After opening in 2013 with the idea of pairing low-income students with local businesses, Cristo Rey Columbus High School in downtown Columbus will graduate its first class of students. And, as the 47 seniors commemorate their four years at Cristo Rey, all of them will celebrate being accepted into college.
Part of a network of schools around the country, Cristo Rey focuses on students from lower-income and lower-middle class families. School president Jim Foley says their work program is the "secret sauce of Cristo Rey," and what makes this outreach possible.
"That does two things: Number one, it pays for almost half the cost of their education," Foley says. "Number two, it gives them an extraordinary opportunity to work with professionals and to learn from professionals and to learn about careers that they might not have known were open to students like them."
Foley says he's proud of the fact that every graduating senior at Cristo Rey is leaving with at least one college offer. But not every student who entered the school made it out: The freshman class in 2013 began with 82 students, only 47 of whom are graduating this year.
"Obviously we would like to have anyone who starts here, finish here," Foley says.
Foley says that lower income families have a tendency to move around more than affluent families, but also says that Cristo Rey will always have some students decide that the school's rigorous programs are "just not their cup of tea."

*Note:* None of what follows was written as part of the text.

First-principles data

SnKH3 (Cm, monoclinic); at 0 K, r2SCAN+rVV10; largest clamped Pockels coefficient r 12.66 pm/V; clamped n³r in the best direction 93.8 pm/V; largest clamped n³r over the permittivity along the field 13.64 pm/V
NbBa2O2F5 (Cc, monoclinic); at 0 K, r2SCAN; largest clamped Pockels coefficient r 11.21 pm/V; clamped n³r in the best direction 57.3 pm/V; largest clamped n³r over the permittivity along the field 3.26 pm/V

First-principles data

1. unsupported (100) slab of rutile TiO₂ (space group P42/mnm) containing 5 cation layers, bare surfaces: r2SCAN+rVV10 (remark: not checked against measurements; these methods wrongly put other TiO2 phases below rutile) total energy minus that of the bulk rutile (P42/mnm) phase 402.8 meV per cation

"We have a pretty strong and rigorous academic program that we cannot afford to water down if we want the kids to be prepared for college," Foley says.
One student who did find success was Miriam Garcia, whom we interviewed in 2013 when she joined Cristo Rey's first class.
"The last four years have been an incredible time," Garcia says. "It was challenging academically but enough for me to grow as a person. and with the work study program, it also helped me grow in a way to be more professional."
Garcia worked for two years at the Catholic Diocese of Columbus, a year at Ohio State's engineering department, and then in IT. She found that the key to succeeding at Cristo Rey was getting to know her teachers, and getting their help in moving forward.
Four years ago, Garcia said she wanted to become the first in her family to go to college.
As she gets ready for graduation on June 11, Garcia will soon fulfill that promise: She's been accepted at Capital University and Ohio State, and waitlisted at Notre Dame.